As films became more naturalistic, that approach to dialogue withered away, and the relentless valuing of concept over character, spectacle over depth caused further harm. One of the reasons Rian Johnson’s Brick is so exciting is that it values those qualities that are increasingly discarded in the filmmaking process. Johnson has a fine visual sense in constructing the film, bringing an unlikely foreboding to the chintzy paneling of a suburban basement or the painted cinder blocks of a public school, but it’s the language of the screenplay that is truly riveting, somehow managing to be both retro and revolutionary. Like many of the revered film noir offerings, it is a detective story fueled by double lives, a unseemly underworld and femme fatales. Instead of a weathered private eye, the film finds its hero in the form of a high school student following the troubling trails that lead to the body of his deceased ex-girlfriend. He’s a contemporary teen in a world that seems better suited to the yellowing pages of old paperback novel. It’s a big, glaring choice, and it could easily tip over into empty experimentation, a conceit that displaces emotion and narrative integrity.

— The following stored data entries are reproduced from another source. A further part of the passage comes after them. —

First-principles data

We ran HSE06+D3(BJ) on rhombohedral ZnAs2Te [R3m] and found that its electron effective mass is 0.31 m_e.

We ran PET-OMat-S (machine-learned potential) on tetragonal Re5Ni intermetallic [P4/mmm] and found that its lowest optical phonon at the zone centre (negative if imaginary) is 74.60 cm⁻¹.

We ran PBEsol on cubic CuNi3S4 (copper nickel sulfide) [P-43m] and found that its lowest optical phonon at the zone centre (negative if imaginary) is 109.0 cm⁻¹.

When monoclinic Si5Te6 [C2/m] is calculated with r2SCAN-L, the density of states within about 0.4 eV of the Fermi level is 0.411 states/eV per atom.

When monoclinic K2NiPbO4 (potassium nickel lead oxide) [P2/m] (spin polarization neglected) is calculated with HSE06 (remark: doubtful: it includes the strain energy of another functional's geometry), the energy relative to the ferromagnetic start is 1941 meV per Ni atom.

We ran PBEsol on monoclinic Pd3Pt3Si8 (palladium platinum silicide) [P2/m] and found that its volume is 16 Å³/atom.

When trigonal La3Sb2Te [P-3m1] is calculated with PBEsol, the bulk modulus is 59 GPa.

We ran PBEsol on orthorhombic Cd2La3YO8 (cadmium lanthanum yttrium oxide) [Amm2] (lattice parameters set to Mg2La3YO8 values) and found that its mean distance to the nearest neighbour is 2.045 Å and its mean distance from the Cd site to its 6 nearest neighbours is 2.130 Å.

When trigonal Ba2In6Cd intermetallic [P-3m1] is calculated with MACE-MPA-0 (machine-learned potential), the lowest optical phonon at the zone centre (negative if imaginary) is 34.65 cm⁻¹.

When cubic Ti3NbN (titanium niobium nitride) [Pm-3m] is calculated with MS0, the density of states within about 0.2 eV of the Fermi level is 0.552 states/eV per atom.

We ran HSE06 on cubic hafnium oxide [Fm-3m] (lattice parameters set to AmO2 values) and found that its computed smallest direct gap is 4.850 eV. In experiments on unstrained HfO2 (monoclinic, P21/c), the smallest direct gap is 5.61 eV (powder, 300 K, diffuse reflectance).

We ran r2SCAN on tetragonal MoFeIr2 intermetallic [P4/mmm] (+1.2% axial strain in the [001] direction) and found that its lattice constant a is 3.768 Å, its lattice constant c is 3.819 Å, its density is 16.42 g/cm³, its mean distance to the nearest neighbour is 2.664 Å, its shortest distance from Mo to its first shell of neighbours is 2.664 Å and its longest distance from Mo to its first shell of neighbours is 2.682 Å.

We ran PBEsol on CaAt2 [P-3m1] (+1% biaxial strain in the (0001) plane) and found that its electron effective mass is 0.20 m_e.

We ran PET-OMat-S (machine-learned potential) on rhombohedral AlFeO3 (aluminum iron oxide) [R-3c] and found that its volume is 11 Å³/atom. Measurements on AlFeO3 (Pna21) find a volume of 9.82 Å³/atom (30 K, diffraction).

We ran PBEsol+D3(BJ) on monoclinic C14H10 [P21] (P = 3 GPa) and found that its computed band gap is 2.6 eV.

We ran PBEsol+D3 on CdZnGeSe4 [I-4] (-3% biaxial strain in the (001) plane) and found that its electron effective mass is 0.12 m_e.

DFT results

The (10-17) surface of Zn2AuAlSe4 in R-3m was studied in r2SCAN, where its surface formation energy equals 0.4 J/m2.
pyroxene-type BiGaO3(1 0 1) was studied in r2SCAN, where its surface formation energy equals 0.7 J/m2.
FeW4(N3)23NBr(0 1 0) in P1 was studied in r2SCAN+rVV10, where its surface formation energy equals 0.1 J/m2.
Within r2SCAN+rVV10, MgHf2N2Se2(01-18) in R-3m is found to have a surface formation energy of 1.1 J/m2.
Computed values

With r²SCAN, we obtain for Ge incorporated on the Si sublattice (site 1 of 2) in PtPdSi2 (#11) (12.5% Ge doping) a lattice constant a of 5.621 Å, a lattice constant b of 3.566 Å, a lattice constant c of 6.040 Å, a mean distance from the doped site to its 8 nearest neighbours of 2.657 Å and a change in volume per atom of 1.177 %.
With PBE, we obtain for In substituting for Si (next to 5 Si and 5 W) in W3MoSi8 (Pmmm) (1 in 16) a lattice constant a of 3.246 Å, a lattice constant b of 6.502 Å, a lattice constant c of 7.987 Å, a mean distance from the doped site to its 10 nearest neighbours of 2.728 Å and a change in volume per atom of 2.866 %.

It avoids gimmickry, however, because it is such a perfect, if surprising, fit. For one thing, the whipcrack banter and edgy lingo sounds exactly right coming from these teenagers, a demographic already inclined towards shortcut slang and perpetual grammatical reinvention. More importantly, Johnson taps into the heightened emotions inherent in these words. The intensity of the verbal interplay reflects feverish emotions worn right on the surface. Desire, jealousy, rage all play out at peak temperatures, and fear and fearlessness interplay as rapidly and as assuredly as if they were etched on opposite sides of a spinning target. The language of film noir is the language of the immediate: rewards demanded, challenges issued, betrayals named, condemned and moved past in the single breath required to recite a long, angular sentence. That is high school, when every feeling is the most intense you’ve ever felt and the most intense you’ll ever feel, when every interpersonal conflict is cataclysmic. It may strain credulity to have modern mugs going off the deep end for a moody dame with killer gams. Unless, of course, the dame in question is two lockers down, accidentally toying with agitated hormones as easily and absent-mindedly as she might spin the dial of a combination lock.

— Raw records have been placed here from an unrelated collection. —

r2SCAN+rVV10 predicts that an Ta_6 cluster adsorbed on the α-cristobalite SiO2(101) surface at a coverage of 4.9 single silanols/nm² (energetically preferred flat adsorption geometry) (remark: may include a change of the surface itself; the flat form isn't level) has a d_min(Ta-Ta) in the cluster of 2.31 Å, a closest contact with a surface O atom of 2.11 Å, a net Bader charge of the cluster of 1.27 e, a net spin magnetisation of the cluster by Hirshfeld partitioning of 0.1 Bohr magnetons and a cluster adhesion energy referenced to the unrelaxed gas-phase cluster in its supported shape (positive means bound) of 4.46 eV.

r2SCAN+rVV10 predicts that pyridine adsorbed on clean (111) surface of platinum (surface cell area 1.07 nm²) (remark: its electronic state is in doubt) has a difference in cell dipole moment, after minus before adsorption (positive if its positive end points outward) of 0.66 e Å, an adsorption-induced change in work function, ΔW of -1.12 eV, a ΔZPE for adsorption of 0.00 eV and an entropy of adsorption in the harmonic approximation at 250 °C and 1 bar of -209 J/(mol K).

ωB97M-V//ωB97X-D3(BJ) predicts that the gas-phase dissociation Mo(iPrCp)H⁺ → MoH⁺ + iPrCp (remark: not checked against measurements; a ground state's spin is unsure) has a dissociation energy (T = 0 K) of 4.54 eV.

DD-PBE0 predicts that O interstitial defect in amorphous InGaZnO4, cooling rate = 270 K/ps (at a site where it rests at charge 0 as a peroxide ion, with O bonded to In at 2.16 Å, In at 2.19 Å, Zn at 2.37 Å, and O bonded to Zn at 1.96 Å, Zn at 2.06 Å) (remark: a learned potential made the glass; not checked against measurements, and a related check on crystals missed; a single hole may be bound too weakly; one site in one model; a lower form of another sort isn't counted) has a trap depth Ec − Et (0/−1) of 0.79 eV, a trap depth Ec − Et (−1/−2) of 1.82 eV, an acceptor ionization energy (0/−1) of 2.71 eV and a trap level Et − Ev (−1/−2) of 1.69 eV.

transition-state theory on HSE06-D3(BJ)//r2SCAN+rVV10 predicts that the reaction [C4H12NSi]* + Hf(NMe2)4 → NMe2* + [C4H12NSi]Hf(NMe2)3* (Hf(NMe2)4 = tetrakis(dimethylamido)hafnium) at a full inhibitor layer of (dimethylamino)trimethylsilane (bound by SiMe3(NMe2) → SiC4H12N* + CH3*; 0.9 per nm²) on adsorbate-free amorphous Al2O3 (1.11 nm² surface unit cell, gas-phase pressure of 10 Pa) (remark: not checked against measurements; a higher saddle may lie on the way; an unconfirmed saddle; one patch of a glass that a learned potential made; with estimated vibrations) has an Arrhenius Ea of the reaction from the adsorbed state at 250 °C of 1.24 eV, a base-10 logarithm of the unimolecular rate constant from the adsorbed state in s⁻¹ at 250 °C of -1.2, a log10 kr (reverse reaction, kr in s⁻¹) at 250 °C of 3.9 and a log10(forward TOF / s⁻¹) at 250 °C, without the back reaction of -4.7.

HSE06 on r2SCAN geometries predicts that a Ga atom (bonded to 4 O; to 5 O without the defect; 3.98 Å from the defect) at interstitial H (charge -1; as H on metal; nearest metals Zn at 1.7 Å, Zn at 1.9 Å, Zn at 2.3 Å, Zn at 2.8 Å and Zn at 3.0 Å) in Ga-Zn-O in the amorphous phase (Ga:Zn at. ratio 1:1) (remark: such values missed their lab check; a learned potential made the glass; usually not the lowest form at this charge; includes a lasting rearrangement of the glass) has a NQCC C_Q for Ga-71 of -25.0 MHz.

r2SCAN+rVV10 predicts that the reaction EtI → C2H4* + I* + H* (in which further bonds part too; EtI = iodoethane) on clean (110) surface of tungsten (surface cell area 1.13 nm²) (remark: a structure isn't fully relaxed) has a net Bader charge of the reacting W atom at the TS of 0.06 e, a net Bader charge of the reacting C atom at the TS of -0.10 e and a net Bader charge of the reacting I atom at the TS of -0.30 e.

CCSD(T)//ωB97X-D3(BJ) gives the gas-phase dissociative electron attachment e⁻ + InMe3(OH2) → InMe2(OH2)⁻ (as loosely held pieces) + CH3 (remark: not checked against measurements) a thermochemical onset at 0 K of 1.41 eV.

HSE06 (partly with r2SCAN force constants) + T-matrix and Boltzmann transport predicts that Rh on the Si site in 4H-silicon carbide (polytype 4H, site Si_h, q = +1, N_def = 1E20 cm^-3, carrier scattering excluded, direction-averaged) (remark: the same calculation in r2SCAN missed its lab check on dopants that give free carriers; the defect's scattering is probably a little low; from a small supercell, whose images affect the defect strongly) has a phonon heat conductivity at a temperature of 200 K of 278 W/m-K, a phonon heat conductivity at a temperature of 400 K of 137 W/m-K and a phonon heat conductivity at a temperature of 600 K of 95.5 W/m-K.

rev-vdW-DF2 gives a 3-atom Co cluster on bare β-Si3N4(0001) (unreacted with the surface) (remark: the same calculation in r2SCAN+rVV10 missed its lab check; a much lower form may have been missed; the surface is metastable, as it has a lower form) an energy of the heaped or upright form less the flat-lying form of 2.97 eV.

transition-state theory on rev-vdW-DF2//r2SCAN+rVV10 predicts that the reaction MoOCl4 → MoOCl3* + Cl* at a full inhibitor layer of 3-hexyne (bound by hexyne → C6H9* + ½ H2; 3.3 per nm²), less one molecule per cell, on clean (110) surface of molybdenum (1.54 nm² surface unit cell, gas-phase pressure of 10 Pa) (remark: not checked against measurements; an upper limit; other bonds change too; with estimated vibrations) has a common logarithm of the net per-site reaction rate in s⁻¹ at 250 °C, competition from other reactions ignored of 4.2, a common logarithm of the net per-site reaction rate in s⁻¹ at 400 °C, competition from other reactions ignored of 4.1 and a common logarithm of the net per-site reaction rate in s⁻¹ at 550 °C, competition from other reactions ignored of 4.1.

r2SCAN+rVV10 gives Sn-doped BaTiO3 perovskite (1 Sn replacing Ti per 8 f.u.) (at zero stress) (remark: not checked against measurements) a ΔE vs. 0.875 BaTiO3 (perovskite) + 0.125 BaSnO3 (perovskite) of -5.7 meV per formula unit.

r2SCAN + dilute-defect thermodynamics gives an Y antisite on the Si site in yttrium monosilicide (Cmcm) (remark: not checked against measurements) an effective E_f of the defect in stoichiometric material at low T of 4.79 eV.

scalar-relativistic MP2 gives the O–Sn pair (neutral atoms, isolated) (lowest-lying state found, central collision (b = 0), energy in the centre-of-mass frame) (remark: not checked against measurements) a minimum internuclear distance at a collision energy of 1000 eV of 0.4674 Å and a minimum internuclear distance at a collision energy of 3000 eV of 0.3015 Å.

ωB97M-V//ωB97X-D3(BJ) gives the gas-phase dissociation BCl2(OtBu)⁻ → BCl(OtBu) + Cl⁻ (remark: not checked against measurements; the ion is at best metastable; a dipole-bound anion wouldn't show in this basis) a dissociation energy (T = 0 K) of 1.19 eV.

HSE06 predicts that Co on Hf's site in monoclinic HfO2 (P21/c) (charge -2, spin 3/2, about C1 symmetry, nucleus: Hf with 7 O at 1.97 to 2.29 Å, 3.84 Å from the atom with the most spin) has a Voronoi atomic spin population ρ of 0.004 electrons and an atomic d spin population ρd (PAW sphere) of 0.004 electrons.

HSE06 predicts that Na on the Ti site in anatase (titanium dioxide) (remark: the host's gap is unsure) has a trap level Et − Ev (+3/+2) of 1.17 eV, a trap depth Ec − Et (+3/+2) of 2.52 eV, a trap level Et − Ev (+2/0) of 1.35 eV and a trap depth Ec − Et (+2/0) of 2.33 eV.

r2SCAN gives an O atom (bonded to 2 In, 1 Ga and 1 Zn; 3.09 Å from the defect) at an O vacancy (charge 0; the missing O was bonded to 3 In; nearest metals In at 1.8 Å, In at 1.9 Å, In at 2.5 Å, In at 3.2 Å and Zn at 3.5 Å) in amorphous mixed oxide of indium, gallium and zinc in the atomic proportions 2:1:2 (remark: such values missed their lab check; a learned potential made the glass) a ¹⁷O QCC (C_Q) of 2.80 MHz and an electric field gradient asymmetry parameter of 0.88.

LAK on r2SCAN geometries predicts that an O atom (bonded to 1 In, 1 Ga and 1 Zn; 2.99 Å from the defect) at interstitial H (charge +1; as a hydroxyl; nearest metals Ga at 2.4 Å, Ga at 2.4 Å, Ga at 2.7 Å, Ga at 2.8 Å and Ga at 3.2 Å) in amorphous mixed oxide of indium, gallium and zinc in the atomic proportions 1:2:1 (remark: such values missed their lab check; a learned potential made the glass; includes a lasting rearrangement of the glass) has a ¹⁷O QCC (C_Q) of 5.26 MHz.

BEEF-vdW on rescaled rev-vdW-DF2 geometries predicts that the Si-terminated CoSi2(111) surface with one Si atom at 4.5 Å depth replaced by Ni (remark: the same calculation in rev-vdW-DF2 missed its lab check on pure metals; the thin clean slab is slightly more stable with its upper planes slid) has a substitutional incorporation energy of Ni from its ferromagnetic elemental solid, with the displaced Si placed in solid Si of 0.64 eV and a segregation energy ΔE_seg referenced to a like site 6.1 Å beneath the surface (negative values favour this site) of -0.01 eV.

rev-vdW-DF2//r2SCAN+rVV10 gives TMGa on the bare GaN(10-10) surface (1.01 intact molecules per nm²) (remark: not checked against measurements; at best metastable, as a reacted form is lower in r2SCAN+rVV10) an adsorption energy (negative if bound) of -1.36 eV.

ωB97X-D3(BJ) gives gaseous HNCO (name: isocyanic acid) a harmonic wavenumber of normal mode 1 of 6 in order of increasing frequency of 569 cm^-1, a harmonic wavenumber of normal mode 2 of 6 in order of increasing frequency of 652 cm^-1, a harmonic wavenumber of normal mode 3 of 6 in order of increasing frequency of 797 cm^-1, a harmonic wavenumber of normal mode 4 of 6 in order of increasing frequency of 1356 cm^-1, a harmonic wavenumber of normal mode 5 of 6 in order of increasing frequency of 2352 cm^-1 and a harmonic wavenumber of normal mode 6 of 6 in order of increasing frequency of 3714 cm^-1.

B3LYP-D4/C-PCM gives the first intermediate in the aqueous cleavage of the Si-N bond of Si(NH2)3-NHSiH3 (a cluster model of silicon nitride) by HF with HCl (3 further explicit waters, etchant at 1 mol/L, its parts already together, associative path; at this point: adduct) a Si–N_LG distance (LG: leaving group) of 1.719 Å, an internuclear separation R(Si–F) of the new bond of 1.704 Å and a ∠(new ligand–central atom–leaving group) of 92 °.

LAK on r2SCAN geometries gives an O atom (bonded to 3 In and 1 Zn; 3.18 Å from the defect) at an O vacancy (charge +2; the missing O was bonded to 3 In and 1 Zn; nearest metals In at 2.2 Å, In at 2.6 Å, Zn at 2.7 Å, In at 2.7 Å and In at 3.3 Å) in amorphous mixed oxide of indium, gallium and zinc in the atomic proportions 2:1:1 (remark: such values missed their lab check; a learned potential made the glass; includes a lasting rearrangement of the glass) a ¹⁷O QCC (C_Q) of 2.64 MHz.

That doesn’t mean the film’s success is automatic. The material still needs to brought to life, words anchored to emotions or else they become impediments to meaning, a vocabulary exercise instead of an entry to the story. As a director, Johnson finesses the tone and pacing with great skill. He also collaborates beautifully with Joseph Gordon-Levitt, who plays the film’s lovelorn protagonist. Gordon-Levitt strides across the strip-mall landscape with his jacket pulled tight around him, bracing himself against an environment fraught with danger. That danger increases exponentially with each new clue he unearths, each step further he takes into the dark hollow of the fresh-faced gangland battlefield he discovers. His protective layers were damaged by the girls who turned away from him, and ruptured entirely by his own stern curiosity, his need to get to the bottom of things. His intelligence is his armor, but its also a metal rake hurled at a hornets’ nest. He’ll deliver some damage, but there will also be painful results. Gordon-Levitt could have waltzed through the film with a disaffected cool–a Mitchumesque bedraggled smirk–and been effective. He gets more out of the role and gives more to the film by tapping into some fragility, some uncertainty alongside the ingenuity. It’s just a role, and a stylized one at that, but Gordon-Levitt remembers to also make it into a recognizable person.

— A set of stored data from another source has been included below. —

r²SCAN predicts that ScZrInAl in No. 99 has a per-atom electron population of the occupied Sc(3d) states of 1.9, a centroid of the occupied Sc 3d PDOS (EF = 0) of -1.42 eV, a per-atom electron population of the occupied Zr(4d) states of 3.1, a centroid of the occupied Zr 4d PDOS (EF = 0) of -1.66 eV, a per-atom electron population of the occupied In(5s) states of 1.1 and a centroid of the occupied In 5s PDOS (EF = 0) of -6.04 eV.
r²SCAN gives LiSr3PtO6 in No. 167 a per-atom electron population of the occupied Pt(5d) states of 7.3, a centroid of the occupied Pt 5d PDOS (EF = 0) of -4.48 eV, a per-atom electron population of the occupied O(2p) states of 5.1 and a centroid of the occupied O 2p PDOS (EF = 0) of -2.37 eV.
r²SCAN gives LiSrB3S6 in No. 9 a per-atom electron population of the occupied B(2p) states of 2.3, a per-atom electron population of the occupied S(3p) states of 4.6 and a mean energy of the filled sulfur 3p states measured from the valence band edge of -2.18 eV.
r2SCAN+rVV10 predicts that TlHgBr5 in C2/c has a per-atom electron population of the occupied Tl(6s) states of 1.2, a mean energy of the filled thallium 6s states measured from the valence band edge of -6.22 eV, a per-atom electron population of the occupied Tl(6p) states of 1.3, a per-atom electron population of the occupied Hg(5d) states of 10, a mean energy of the filled mercury 5d states measured from the valence band edge of -5.74 eV and a per-atom electron population of the occupied Br(4p) states of 5.4.
r2SCAN+U gives Ba2TiVO6 in I4/mmm a per-atom electron population of the occupied O(2p) states of 5.1 and a mean energy of the filled oxygen 2p states measured from the valence band edge of -3.03 eV.
r²SCAN gives Ni2RuIrAl4 in No. 166 a per-atom electron population of the occupied Ni(3d) states of 8.9, a centroid of the occupied Ni 3d PDOS (EF = 0) of -2.59 eV, a per-atom electron population of the occupied Ru(4d) states of 7.8, a centroid of the occupied Ru 4d PDOS (EF = 0) of -2.87 eV, a per-atom electron population of the occupied Ir(5d) states of 8.3 and a centroid of the occupied Ir 5d PDOS (EF = 0) of -3.87 eV.
r²SCAN gives Ba4Sn5Ge2 in No. 10 a per-atom electron population of the occupied Ba(5p) states of 6.0, a centroid of the occupied Ba 5p PDOS (EF = 0) of -13.93 eV, a per-atom electron population of the occupied Sn(5s) states of 1.6, a centroid of the occupied Sn 5s PDOS (EF = 0) of -7.04 eV, a per-atom electron population of the occupied Sn(5p) states of 3.1 and a centroid of the occupied Sn 5p PDOS (EF = 0) of -2.14 eV.
r2SCAN+U gives PbNiTeO6 in P-31c a per-atom electron population of the occupied Te(5s) states of 0.7, a mean energy of the filled tellurium 5s states measured from the valence band edge of -9.65 eV, a per-atom electron population of the occupied Te(5p) states of 1.2, a mean energy of the filled tellurium 5p states measured from the valence band edge of -5.38 eV, a per-atom electron population of the occupied O(2p) states of 5.0 and a mean energy of the filled oxygen 2p states measured from the valence band edge of -2.56 eV.
r2SCAN+U gives MnTa2(P2O7)3 in P21/c a per-atom electron population of the occupied O(2p) states of 4.8 and a mean energy of the filled oxygen 2p states measured from the valence band edge of -5.09 eV.
r2SCAN+U predicts that CuSbTeO6 in No. 163 has a per-atom electron population of the occupied Cu(3d) states of 9.8, a centroid of the occupied Cu 3d PDOS (EF = 0) of -0.69 eV, a per-atom electron population of the occupied Sb(5s) states of 0.8, a centroid of the occupied Sb 5s PDOS (EF = 0) of -10.27 eV, a per-atom electron population of the occupied Sb(5p) states of 1.1 and a centroid of the occupied Sb 5p PDOS (EF = 0) of -6.87 eV.
r²SCAN predicts that CePuMg2Hg4 in No. 166 has a per-atom electron population of the occupied Pu(5f) states of 5.6, a centroid of the occupied Pu 5f PDOS (EF = 0) of -1.02 eV, a per-atom electron population of the occupied Hg(5d) states of 9.9 and a centroid of the occupied Hg 5d PDOS (EF = 0) of -7.77 eV.
r2SCAN+rVV10 predicts that C6H10N4O4 in No. 2 has a per-atom electron population of the occupied N(2p) states of 3.4 and a mean energy of the filled nitrogen 2p states measured from the valence band edge of -5.48 eV.
r²SCAN gives Ti2NbRh2Al5 in No. 127 a per-atom electron population of the occupied Al(3p) states of 2.3 and a centroid of the occupied Al 3p PDOS (EF = 0) of -3.75 eV.
r2SCAN+rVV10 gives TlSrInTe3 in No. 63 a per-atom electron population of the occupied Tl(6s) states of 1.9, a mean energy of the filled thallium 6s states measured from the valence band edge of -4.60 eV, a per-atom electron population of the occupied Tl(6p) states of 1.0, a per-atom electron population of the occupied In(5s) states of 1.1, a mean energy of the filled indium 5s states measured from the valence band edge of -5.82 eV and a per-atom electron population of the occupied In(5p) states of 1.9.
r²SCAN gives AuAl in No. 11 a per-atom electron population of the occupied Au(5d) states of 9.6, a centroid of the occupied Au 5d PDOS (EF = 0) of -5.81 eV, a per-atom electron population of the occupied Al(3p) states of 2.3 and a centroid of the occupied Al 3p PDOS (EF = 0) of -4.38 eV.
r²SCAN predicts that BaLaF6 in No. 2 has a per-atom electron population of the occupied F(2p) states of 5.5 and a mean energy of the filled fluorine 2p states measured from the valence band edge of -1.24 eV.
r²SCAN predicts that Mg2Rh5Si2As in No. 127 has a per-atom electron population of the occupied As(4p) states of 3.6 and a centroid of the occupied As 4p PDOS (EF = 0) of -4.60 eV.
r²SCAN gives Y5Pd4In in P4/mmm a per-atom electron population of the occupied Y(4d) states of 2.0, a centroid of the occupied Y 4d PDOS (EF = 0) of -2.34 eV, a per-atom electron population of the occupied Pd(4d) states of 9.3, a centroid of the occupied Pd 4d PDOS (EF = 0) of -3.41 eV, a per-atom electron population of the occupied In(5s) states of 1.2 and a centroid of the occupied In 5s PDOS (EF = 0) of -5.72 eV.
r²SCAN gives TaAs in I41md a per-atom electron population of the occupied Ta(5d) states of 4.2, a centroid of the occupied Ta 5d PDOS (EF = 0) of -3.04 eV, a per-atom electron population of the occupied As(4s) states of 1.5, a centroid of the occupied As 4s PDOS (EF = 0) of -12.26 eV, a per-atom electron population of the occupied As(4p) states of 3.6 and a centroid of the occupied As 4p PDOS (EF = 0) of -4.39 eV.
r²SCAN predicts that ZrAgAuIn in No. 216 has a per-atom electron population of the occupied In(5s) states of 1.2, a centroid of the occupied In 5s PDOS (EF = 0) of -6.91 eV, a per-atom electron population of the occupied In(5p) states of 2.7 and a centroid of the occupied In 5p PDOS (EF = 0) of -3.62 eV.
r2SCAN+rVV10 gives V2Te9 in No. 15 a per-atom electron population of the occupied V(3d) states of 3.9, a mean energy of the filled vanadium 3d states measured from the valence band edge of -1.41 eV, a per-atom electron population of the occupied Te(5s) states of 1.9, a mean energy of the filled tellurium 5s states measured from the valence band edge of -11.13 eV, a per-atom electron population of the occupied Te(5p) states of 4.1 and a mean energy of the filled tellurium 5p states measured from the valence band edge of -2.83 eV.
r²SCAN predicts that Rh6Zn5Sn in No. 65 has a per-atom electron population of the occupied Sn(5p) states of 2.8 and a centroid of the occupied Sn 5p PDOS (EF = 0) of -4.28 eV.
r²SCAN predicts that Sc2Fe9Ga8 in No. 166 has a per-atom electron population of the occupied Ga(4p) states of 2.4 and a centroid of the occupied Ga 4p PDOS (EF = 0) of -3.36 eV.
r²SCAN gives TiNi6In in No. 123 a per-atom electron population of the occupied Ti(3d) states of 2.9, a centroid of the occupied Ti 3d PDOS (EF = 0) of -2.64 eV, a per-atom electron population of the occupied Ni(3d) states of 8.9, a centroid of the occupied Ni 3d PDOS (EF = 0) of -1.85 eV, a per-atom electron population of the occupied In(5s) states of 1.3 and a centroid of the occupied In 5s PDOS (EF = 0) of -6.69 eV.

That’s the central trick, and it’s a good one. With the layers of style removed, the dialogue chilled to more direct expression, the floridness of emotion carefully tempered, there would still be a compelling story, still characters well-drawn enough to engender concern and sympathy. Brick inspires investment with or without its genre trappings and nostalgic dialogue flourishes. That doesn’t diminish those elements; it heightens them, makes the cinematic ride all the more intoxicating. It is a splendid scrap, a strident joyride and a film that merits proud placement amidst the hard-boiled masterworks that served as its inspiration.